AmCham argues that telecom costs will still prove prohibitively expensive for companies. But even more pervasive barriers exist for foreign participation in IT buildout.

Cozy oligopoly
Officially this year, foreign companies will be able to break into the Internet-service and Internet-access provider businesses here, potentially shaking up the cozy oligopoly of five government-regulated ISPs. "There may be as many as 20 or 30 or even 50 ISPs," predicted IDC's Tam.

But nobody is going to give up his slice of the pie without a fight, suggested Bui Quang Ngoc, vice managing director of the Ministry of Science Technology and Environment. MSTE believes in managed, regulated competition, Ngoc said.

"I think it is not going to be too easy to become an ISP. I think our government does not like to give out too many licenses, because it can't control them. [Internet access is] a very new service, and it is seen as a social service and something sensitive. Therefore, I think the government is right to limit it. . . . In the West you can do anything, but not here," he said.

But when published law and actual practice part, as they often seem to do in Vietnam, private enterprise fills the gap. That brings us back to Hai and his backyard-built PCs and bootlegged software. About 80 percent of Vietnam's PCs are made on a tolerated but disliked quasi-black market, admitted Nguyen Viet Hung, director of the the Ministry of Industry's state PC builder, VEIC. VEIC plans to bring out three state-sanctioned PC models, for homes, schools and businesses, to improve quality, he said.

"They import legally and illegally," Hung said, laughing, of businesses like Hai's, "so our government wants to concentrate and take control."

Established offshore vendors would argue that Hung has a point. Motorola, for one, has stated concern about "gray imports" with inferior, non-OEM parts that result in poor quality and a secondary black market for genuine branded phones. The root problem is the import tax, which runs to 20 percent for mobile phones, 21 percent on hardware and peripherals and 10 percent on software, the company argues.

Customs regulations are a "subtle problem," said Yukichi Takeda, group president of Fujitsu Ltd.'s corporate manufacturing-systems division, which runs what is perhaps Vietnam's most successful foreign-owned semiconductor plant: Fujitsu Computer Products of Vietnam Inc.

It took six months and "a lot of paperwork and a lot of negotiation" to get "inexperienced" local customs officials to acquiesce to Fujitsu's requests to import raw materials and export its 2 million monthly production of printed-circuit boards without interference, Takeda said.

After having built its own power-generation and waste-treatment plants, secured raw materials and battled to find suitable local contractors to build its fab, the company struggled three more years before it was licensed as a 100 percent foreign-owned high-tech company. But the rewards have proved considerable. Whereas in China only joint ventures are permitted, the Fujitsu operation's foreign-owned status lets Fujitsu Ltd. exert complete operational control, as well as exempting the plant from corporate tax until 2004, when a 15 percent rate kicks in.
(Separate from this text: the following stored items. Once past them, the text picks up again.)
DFT results

crystal  symmetry  case  functional  remark  result
low-density amorphous structure of InGaZnO₄ at 4.75 grams per cubic centimetre  -  O atom (neighbours Zn at 1.86 Å (which has 3 O), Zn at 1.90 Å (4 O), In at 2.16 Å (6 O); 2.95 Å from the defect) at an O vacancy holding one H (charge -1; as H on metal; the missing O was bonded to 1 In and 2 Ga; nearest metals Ga at 1.6 Å, Ga at 1.8 Å, In at 2.3 Å, Zn at 3.2 Å and Zn at 3.2 Å)  LAK ΔSCF on r2SCAN geometries  not checked against measurements; a learned potential made the glass; metals trap two of the electrons, and in HSE06 such forms are almost never as stable as charge +1; without the cell's charged background, about 0.2 eV higher per unit of positive charge  O 1s BE shift vs. mean O BE of the defect-free film -0.60 eV
amorphous In-Ga-Zn oxide (In:Ga:Zn = 1:3:2)  -  O atom (of a hydroxyl; neighbours Ga at 2.01 Å (which has 5 O), Zn at 2.14 Å (4 O), In at 2.33 Å (6 O); H at 0.985 Å; 0.98 Å from the defect) at interstitial H (charge +1; as a hydroxyl; nearest metals Ga at 2.5 Å, Zn at 2.7 Å, In at 2.8 Å, Ga at 3.4 Å and Ga at 3.4 Å)  LAK ΔSCF on r2SCAN geometries  a learned potential made the glass; without the cell's charged background, about 0.2 eV higher per unit of positive charge  O 1s BE shift vs. mean O BE of the defect-free film 2.03 eV
α-cristobalite SiO2(101) with 4.9 single silanols per nm²  -  O atom (in C7H12HfNO2; bonded to H, O and Hf; donating an H bond to O) of the adsorbed product of the step O-Hf(C5H5)(NMe2)2* + H2O2 → O-Hf(C5H5)(NMe2)(OOH)* + HNMe2 (earlier: HfCp(NMe2)3 binds at O-H and loses NMe2 as HNMe2), coverage 0.61 per nm²  HSE06 ΔSCF on r2SCAN+rVV10 geometries  not checked against measurements; the product may have lower forms; less sure, as electrons probably drifted into a level that the hole pulls down  O 1s core-electron binding energy shift (ΔCEBE) from the O with bonded neighbours H and O in H₂O₂ vapour -1.94 eV
HfO₂/GaAs(110)  -  O atom (bonded to 4 Hf at 2.17 to 2.25 Å; 4.8 Å into the amorphous HfO2 from the interface) in a stack  PBEsol ΔSCF on HSE06 geometries  atoms' shifts narrowly missed their lab check; one small model of the interface  O 1s core-level shift with respect to the mean binding energy in the a-HfO₂ interior 0.13 eV; initial-state O 1s core-level shift with respect to the average line position inside the a-HfO₂ 0.17 eV; final-state contribution to the O 1s core-level shift relative to the mean line inside the amorphous HfO₂ -0.04 eV
amorphous In-Ga-Zn oxide (In:Ga:Zn = 2:1:1)  -  O atom (of a hydroxyl; neighbours Zn at 2.01 Å (which has 4 O), In at 2.22 Å (6 O), In at 2.37 Å (7 O); H at 0.967 Å; 0.97 Å from the defect) at interstitial H (charge +1; as a hydroxyl; nearest metals Zn at 2.3 Å, In at 2.6 Å, In at 2.7 Å, In at 2.9 Å and In at 2.9 Å)  HSE06 ΔSCF on r2SCAN geometries  a learned potential made the glass; without the cell's charged background, about 0.2 eV higher per unit of positive charge  O 1s BE shift vs. mean O BE of the defect-free film 1.78 eV
SiO2 on Si(111)  -  O atom (bonded to 1 H at 0.98 Å and 2 Si at 1.74 Å; bonded to the added H; 5.2 Å into the amorphous SiO2 from the interface) at interstitial H (charge +1; 5.1 Å into the amorphous SiO2 from the interface) in a stack  PBEsol ΔSCF on HSE06 geometries  atoms' shifts narrowly missed their lab check; one small model of the interface; a final state kept from drawing electrons into an empty level  O 1s chemical shift relative to the same atom in the absence of the defect 3.99 eV; initial-state contribution to the O 1s core-level shift relative to the same atom without the defect 3.79 eV; final-state contribution to the O 1s core-level shift relative to the same atom without the defect 0.20 eV
amorphous Ga-Zn oxide (Ga:Zn = 1:2)  -  O atom (of a hydroxyl; neighbours Zn at 1.93 Å (which has 4 O), Zn at 2.00 Å (4 O); H at 0.973 Å; 0.97 Å from the defect) at interstitial H (charge -1; as a hydroxyl; nearest metals Zn at 2.5 Å, Zn at 2.7 Å, Zn at 2.8 Å, Ga at 2.9 Å and Ga at 3.0 Å)  r2SCAN ΔSCF  a learned potential made the glass; it may ionize in a larger cell; metals trap two of the electrons, and in HSE06 such forms are almost never as stable as charge +1; without the cell's charged background, about 0.2 eV higher per unit of positive charge  O 1s BE shift vs. mean O BE of the defect-free film 0.47 eV
amorphous phase of In-Ga-Zn-O with 3:1:2 cation stoichiometry  -  O atom (of a hydroxyl; neighbours Zn at 2.02 Å (which has 4 O), In at 2.24 Å (5 O); H at 0.985 Å; 0.98 Å from the defect) at interstitial H (charge -1; as a hydroxyl; nearest metals Zn at 2.4 Å, Zn at 2.4 Å, Zn at 2.6 Å, In at 2.6 Å and In at 2.7 Å)  r2SCAN ΔSCF  a learned potential made the glass; it may ionize in a larger cell; metals trap two of the electrons, and in HSE06 such forms are almost never as stable as charge +1; without the cell's charged background, about 0.2 eV higher per unit of positive charge  O 1s BE shift vs. mean O BE of the defect-free film 0.88 eV
silicon (100) surface (2×1) whose dimers each carry one hydrogen atom and one OH group, with all the groups on the same side of the row  -  O atom (in O3Ru; bonded to Ru, and to Si of the surface; accepting an H bond from O) of reacted RuO4 (split into O2Ru (on Si) and 2 × O (on Si)), surface coverage 0.85 nm⁻²  PBEsol ΔSCF on r2SCAN+rVV10 geometries  not checked against measurements; other products may be lower; less sure, as electrons probably drifted into a level that the hole pulls down  ΔBE(O 1s) vs. O bonded to Ru in RuO₄(g) -4.80 eV
bare β-Ga2O3(010)  -  O atom (in ClMoO2; bonded to Mo, and to Ga of the surface) of the adsorbed product of the step MoO2Cl2 → MoO2Cl* + Cl*, coverage 0.73 per nm²  PBEsol ΔSCF on r2SCAN+rVV10 geometries  not checked against measurements; the surface is metastable, as it has a lower form; the product may have lower forms  ΔBE(O 1s) vs. O bonded to Mo in MoO₂Cl₂(g) -1.48 eV
monoclinic HfO₂  P2₁/c  Mo_Hf, charge +2, atom: O with 1 Mo at 1.85 Å and 2 Hf at 2.21 to 2.28 Å, 1.8 Å from the defect  HSE06 ΔSCF on r2SCAN geometries  such values missed their lab check  O 1s core-level shift relative to the same site in the perfect crystal 1.47 eV; O 1s core-level binding energy shift relative to the average over O sites in the perfect crystal 1.21 eV
amorphous ZrO2 on amorphous Al2O3  -  mean line of the regular O atoms inside the amorphous Al2O3 in a stack  PBEsol ΔSCF on HSE06 geometries  one small model of the interface; includes this model's interface dipole  O 1s core-level shift with respect to the mean binding energy in the a-ZrO₂ interior 0.85 eV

Established in 1995, the 27,950-square-meter facility, which today employs 2,700, has proved a cash cow. The operation contributed revenue of $466 million in 1999, up from $104 million in 1996. With a well-educated, easily trained pool of local graduates and average labor costs that Takeda estimates are one-third lower than in China, the plant can churn out products at a cost estimated to be 10 percent lower than would have been possible in China.

"We plan to expand our business 30 percent very soon into boards for mobile phones, notebook PCs and PDAs, but 100 percent-100 percent-for export," Takeda said.